I had the opportunity to sit and talk with a young woman who works with my husband on the sales floor at Target.  We enjoyed a supremely candid discussion.

It all began when Bruce called to let me know that a female co-worker was driving him home.  He calls me every time he accepts a ride from a woman.  He says it is the “proper” thing to do.  Either he knows that I greatly appreciate this sign of respect or he fears a jealousy he has never seen in me.  In either case, I appreciate his honesty. 

After a meet and greet at the door with our happy-friendly Basset hound, I enjoyed a two-hour conversation with this young lady (she’s under 30 years old and married). 

I always enjoy hearing other people describe their affinity for my husband.  As with most people, she was at first put off by his gruff voice, his biting sarcasm and his obvious physical limitations.  She admitted that she had originally thought that he was not only mean because of his physical disability, but she thought he could possibly be mentally challenged as well.

Interaction and time have shown her otherwise.  She admitted that getting to know my husband has given her patience.  I laughed and shared my own personal experience with that phenomenon.  To be actively compassionate with a disabled person requires patience, deliberate self-control and intentional listening.  These are not prevalent skills in 21st Century America.  The by-product of acquiring those skills is increased patience.
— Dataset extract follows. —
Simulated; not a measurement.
{"formula": "Ag3(SO4)F", "space_group": "P-43m", "property": "Pockels effect", "method": {"name": "r²SCAN perturbation theory for χ⁽²⁾, the Raman tensors, the Born charges and the vibrations at Γ, in a clamped cell at 0 K and at low optical frequency", "program": "The DFT code, with our own scripts for combining those by Veithen, Gonze and Ghosez's formula", "known_error": "In our tests on three crystals whose gaps in r²SCAN are under 1.5 eV, CdSe's r was 0.9 times the measured one, GaAs's 1.4 times, and CuCl's had the wrong sign."}, "notes": ["r is in Voigt's notation, with x, y and z along a, b and c. Symmetry gives the entries that aren't listed, and all change sign in the inverted crystal.", "Each largest value is over all polarisations of the light and directions of the field. The field's sense, which isn't given, is the one that makes r positive, and its parts' signs follow that.", "A field E changes the refractive index n by −n³rE/2.", "A direction in square brackets is a lattice vector's.", "The remaining notes are on the crystal's structure and ground state.", "r²SCAN puts Cu's and Ag's filled d levels too high, so such a compound's gap is typically 0.8 to 1.5 eV too narrow, and can close."], "values": {"largest_r_pm_per_V": 0.47, "largest_n3r_pm_per_V": 2.98, "largest_n3r_over_the_permittivity_along_the_field_pm_per_V": 0.34, "of_the_largest_r": {"light_polarised": "along [111]", "field": "along [111]", "electrons_part_pm_per_V": 0.18, "ions_part_pm_per_V": 0.29, "clamped_permittivity_along_the_field": 8.7, "vibrations_that_give_most": [{"frequency_cm-1": 138, "part_pm_per_V": 0.82, "kinetic_energy": "48% on O, 27% on Ag and 21% on S"}, {"frequency_cm-1": 1053, "part_pm_per_V": -0.38, "kinetic_energy": "56% on O and 44% on S"}, {"frequency_cm-1": 589, "part_pm_per_V": 0.25, "kinetic_energy": "76% on O and 24% on S"}]}, "r_pm_per_V": {"r41": -0.41}, "electrons_parts_pm_per_V": {"r41": -0.16}, "ions_parts_pm_per_V": {"r41": -0.25}, "refractive_index": 1.851}, "structure": {"cell": {"a": 4.995}, "sites": [["Ag", "3c", 0, 0.5, 0.5], ["S", "1a", 0, 0, 0], ["O", "4e", 0.1717, 0.1717, 0.1717], ["F", "1b", 0.5, 0.5, 0.5]], "relaxed_in": "r²SCAN", "starting_structure": "a calculated one, made by putting other elements into a structure from the Materials Project or the Crystallography Open Database and relaxing it with the learned potential PET-OMat"}, "ground_state": {"method": "r²SCAN", "program": "dft", "energy_above_hull_meV_per_atom": 7, "magnetic_order": "none"}, "notes_on_the_results": {"notes": ["The electrons' response keeps r²SCAN's own gap, which is about 1.3 eV on its k-mesh, though a mesh can miss the band edges. The cell is clamped, as above its acoustic resonances, so the part that a piezoelectric strain adds is left out.", "The product n³r is largest for about the same light and field as r.", "The ratio of n³r to the clamped permittivity along the field is largest for about the same light and field as r."]}, "run_times": {"this_property": ["r²SCAN DFPT Raman tensors and χ⁽²⁾ with their ground state (9 atoms, 5×5×5 k-mesh, further k-points of its own for the field's response): 29 s on 16 vCPUs (AMD EPYC).", "r²SCAN DFPT Γ-point phonons, permittivity and Born charges with their ground state (9 atoms, 128 k-points, further k-points of its own for the field's response): 90 s on 4 vCPUs (Intel Xeon Platinum 8124M).", "Together these used 14 vCPU-minutes."]}}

She learned, as I once did, that behind his language deficit was an intelligent man eager, anxious and brusquely trying to progress.  It translates to “mean”, “gruff” or “angry” to the casual observer. 

As we all interacted she began to notice a difference in the way that I communicate with Bruce.  Being an incredibly astute young lady, she noticed that there was distinct tone of respect and consideration in my language with him.   She was so taken that she actually remarked, “I love the way you said that.  That is so much more respectful that what I would have said.”

I then took the opportunity to explain the premise behind my cards, “The Respect Dare” and the challenge for wives to model their marriages after the pattern established in God’s word.   She remarked that she isn’t “religious”.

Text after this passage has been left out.